The 9th U.S. Circuit Court of Appeals said the state can try federal agent Christopher Deedy for assault, but not manslaughter, the Star-Advertiser reported Friday.
The ruling brings Deedy and his lawyer one step closer to ending this "corrupt effort" by prosecutors, lawyer Thomas Otake said.
Jurors in the first murder trial in 2013 ended deadlocked on second-degree murder, officials said. State lawyers and Deedy said the evidence did not support manslaughter.
Jurors in a second murder trial in 2014 acquitted him of murder but ended deadlocked on manslaughter after being told they could consider manslaughter and assault.
Deedy testified in both of his trials that he intentionally shot 23-year-old Kollin Elderts during a struggle November 2011 in a Waikiki McDonald's to protect himself and others. He was 27 years old.
Deedy was in Honolulu providing security for the 2011 Asia-Pacific Economic Cooperation summit.
State Circuit Judge Karen Ahn ordered a third trial for manslaughter, but Deedy appealed, officials said. A federal court then ordered the state to dismiss the criminal case and the state appealed.
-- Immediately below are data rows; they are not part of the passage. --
However they are worded, all statements below give machine-learned estimates of the named method's results, not calculations or measurements. Some random noise has been added.

For a system consisting of ZnSe containing an extra Na atom between lattice sites and one S atom in place of a host Se atom as nearest neighbours, the ML-HSE06 defect binding energy (pair and separate parts all uncharged, positive means bound) is about 0.87 eV.
The ML-r2SCAN data give the interfacial segregation energy for a single Co interstitial sitting between the Pt3Si film and the SiGe(001) surface (remark: an idealized interface) as -1.7 eV.
The entry for a substitutional N atom in the interfacial region of In (body-centred tetragonal)/Ge(001) (remark: an idealized interface) records the ML-r2SCAN dopant segregation energy (best interface site relative to the semiconductor interior, negative if the interface is preferred) as -2.0 eV.
We consider the 1NN complex of S on a host lattice site with the F_i defect in germanium, for which the ML-HSE06 pairing energy (isolated neutral defects minus neutral pair, positive if bound) is about 2.1 eV.
The ML-r2SCAN functional places the segregation energy (minimum dopant energy over interface sites minus its energy within the semiconductor) for an extra N atom between lattice sites at the interface of Ge(110) with an overlayer of Re (hcp) (remark: an idealized interface) at about -2.6 eV.
The interfacial segregation energy (energy at the preferred interface site, taking the semiconductor interior as zero) that ML-r2SCAN assigns to S at an interstitial site at the plane of contact between CoSi and Ge(001) (remark: an idealized interface) is about -2.5 eV.
The ML-HSE06 data give the trapping energy (energy released when the neutral cluster binds one more neutral interstitial) for the complex formed when a single F interstitial joins the vacancy-dopant cluster NV in germanium as 1.9 eV.
Within the ML-r2SCAN approximation, the segregation energy (energy change on moving the dopant from inside the semiconductor to its most stable interface site) for one Bi atom in place of a host Si atom located at the Si(001)/HfGe2 boundary (remark: an idealized interface) takes the value about -1.2 eV.
System: a single vanadium interstitial as a nearest neighbour of substitutional C on the Ge site in germanium (remark: all defects neutral); functional: ML-HSE06; binding energy: 1.40 eV.
The dopant segregation energy (best interface site relative to the semiconductor interior, negative if the interface is preferred) that ML-r2SCAN assigns to NiGe (MnP type) on SiGe(110) with an interstitial Au atom at the interface (remark: an idealized interface) is about -2.6 eV.
The ML-r2SCAN number for the segregation energy (dopant energy at the best interface site minus that inside the semiconductor) of the Nb interstitial located at the SiGe(001)/BeCu (relaxed from COD 9008807) boundary (remark: an idealized interface) is -1.6 eV.
For Ta(110) bonded to TiB(101) (FeB structure) with 13.0 atoms of B per square nanometre in between (remark: not checked against measurements), we find the ML-r2SCAN relaxed work of separation to be 4.7 J/m2.
According to ML-r2SCAN, the interfacial work of separation (both surfaces relaxed, impurity retained by the one that binds it more strongly) for Cd(0001) on baddeleyite-type ZrO2(111) with Mg at 1 monolayer coverage between them (remark: not checked against measurements) equals 0.84 J/m2.
For Os(0001)/B-ended TiB2(0001) (aluminium diboride structure) with 0.89 ML of C between film and substrate (remark: this method has passed no lab check, and failed one on pairs that react), the interfacial work of separation at the ML-r2SCAN+rVV10 level of theory is about 3.6 J/m2.

Estimated by a model fitted to DFT

| formula | symmetry | system | functional | result |
|---|---|---|---|---|
| monoclinic HfO2 | - | nearest-neighbour configuration of a single P atom replacing O and Cd substituting for Hf | ML-predicted HSE06 | binding energy at E_F = mid-gap 0.99 eV |
| wurtzite ZnO | P63mc | Na_Zn substitution paired with Y replacing a Zn atom | estimated HSE06 | energy lowering upon pairing, Na_Zn(-1) + Y_Zn(+1) → Na_Zn–Y_Zn(0) 0.5 eV |
| baddeleyite (ZrO2) | - | nearest-neighbor pair of a Cu interstitial and a Cl_O substitution | ML-HSE06 | E_B (neutral) 1.08 eV |
| alpha-quartz SiO2 | P3221 | substitutional sodium on the silicon sublattice beside germanium substituting for silicon | surrogate HSE06 | binding energy (Fermi level at the valence band's top) 0.44 eV |
| α-Al2O3 | - | As on Al's site next to N on O's site | ML-HSE06 | neutral-state association energy 2.58 eV |
| ZB GaAs | - | Cl on As's site next to Re on Ga's site | estimated HSE06 | pair binding energy for a Fermi level at the valence band's top -0.33 eV |
| silicon | - | C occupying one Si site immediately neighbouring the Cl_Si substitutional defect | ML-predicted HSE06 | binding energy (Fermi level at mid-gap) 1.19 eV |
| Hf0.5Zr0.5O2 in hafnia's polar orthorhombic form, with Hf and Zr in alternate (001) planes | - | beryllium atom occupying a hafnium site next to a La_Hf substitution | surrogate HSE06 | binding energy with the Fermi level at the conduction band's bottom 0.22 eV |
| hexagonal La2O3 | P-3m1 | first-neighbour pair formed by one Li atom in an interstitial position and the Zr-on-La substitution | surrogate HSE06 | complex binding energy, Zr_La(+1) + Li_i(+1) → Zr_La–Li_i(+2) 0.28 eV |
| wurtzite GaN | - | Hf_Ga-V_N pair | ML-HSE06 | binding energy for E_F pinned at the valence band's top -1.43 eV |
| 3C-SiC | - | Sb at a site normally held by Si paired with substitutional N on the C site at nearest-neighbour distance | ML-estimated HSE06 | defect-pair binding energy for N_C(+1) + Sb_Si(+1) → N_C–Sb_Si(+2) -0.76 eV |
| β-Ga2O3 | - | Ba substituting for Ga adjacent to substitutional Hf on the Ga site | ML-estimated HSE06 | binding energy (positive if they attract) (Ba_Ga(0) + Hf_Ga(+1) → Ba_Ga–Hf_Ga(+1)) 0.25 eV |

Estimates for ideal, clean interfaces

Formula; Theory; Remark; Work per unit area to separate the interface into two free surfaces [J m-2]
P63/mmc PtSn(10-11) on I41md TaP(001); surrogate r2SCAN+rVV10; -; 3.89
rhombohedral PdCoO2 (0001)/orthorhombic GeF2 (101) interface; surrogate r2SCAN+rVV10; this method failed a lab check: work of separation; 1.92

Estimated by a model fitted to DFT

crystal; theory; remark; work of separation W_sep [J/m2]
Au(001) on NiSi2(111) (fluorite structure); ML-predicted r2SCAN+rVV10; this method has passed no lab check, and failed one on pairs that react; 2.5
Cu2O(110)/AgLaOS(102) stack; ML-predicted r2SCAN+rVV10; -; 1.6
NbRu(101)/NiB(010) stack; ML-predicted r2SCAN+rVV10; -; 4
Fd-3m SrPd2(110) on Fd-3m C(110); ML-predicted r2SCAN+rVV10; this method failed a lab check: work of separation; 2.9
I4/mmm TiAl3(101) on Fm-3m Li2Te(110); ML-predicted r2SCAN+rVV10; this method failed a lab check: work of separation; 0.9
LiPb(11-20)/rock-salt NbN(100) stack; ML-predicted r2SCAN+rVV10; -; 1.1
Pd(111)/N-terminated ε-TaN-structured TaN(11−21) stack; ML-predicted r2SCAN+rVV10; this method has passed no lab check, and failed one on pairs that react; 3.1
Fe(110)/Ni2B(112) stack; ML-predicted r2SCAN+rVV10; this method has passed no lab check, and failed one on pairs that react; 4.7
TiGe2(111)/Pd(100) stack; ML-predicted r2SCAN+rVV10; -; 3.7
Pnma SrCaSi(100) on Fddd Ag2SO4(001); ML-predicted r2SCAN+rVV10; -; 1.7
PdAs2(110)/ZnTe(110) stack; ML-predicted r2SCAN+rVV10; this method failed a lab check: work of separation; 1
PrMg2(110)/Cr3C2(101) stack; ML-predicted r2SCAN+rVV10; -; 3.3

Surrogate-model predictions

[ML-r2SCAN+rVV10] Fm-3m NiO(100) on Fd-3m ZnAl2O4(100): separation work = 1.34 J m⁻²
[ML-r2SCAN+rVV10] Mg(0001) on rutile-structured TiO2(101) (remark: this method failed a lab check: a work of adhesion's change between two substrates): ideal work of separation (W_sep) = 1.3 J m⁻²
[ML-r2SCAN+rVV10] P-31m Ta2N(0001) on Pm-3m Cu3Au(111): separation work = 4.24 J m⁻²
[ML-r2SCAN+rVV10] cubic Ca(111)/rhombohedral PdCoO2(0001) interface: separation work = 5.23 J m⁻²
[ML-r2SCAN+rVV10] cubic SrO(100)/sulvanite-type Cu3VSe4(100) interface: separation work = 0.97 J m⁻²
[ML-r2SCAN+rVV10] fcc Ag(111)/cubic ScSe(100) interface: separation work = 1.06 J m⁻²
[ML-r2SCAN+rVV10] tetragonal Pt3Ge(112)/trigonal Ta2C(01-11) interface: separation work = 4.2 J m⁻²
[ML-r2SCAN+rVV10] monoclinic Co2Al9(001)/cubic TiN(100) interface: separation work = 1.97 J m⁻²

The ruling this week found that when Ahn made a finding in the first trial that the evidence did not support manslaughter, she acquitted Deedy of the charge, federal court officials said. But since Ahn did not make a similar finding for assault, the state can retry Deedy for first- and second-degree assault.
Under Hawaii law, first-degree assault is punishable by up to 10 years in prison and second-degree assault is punishable by up to five years in prison.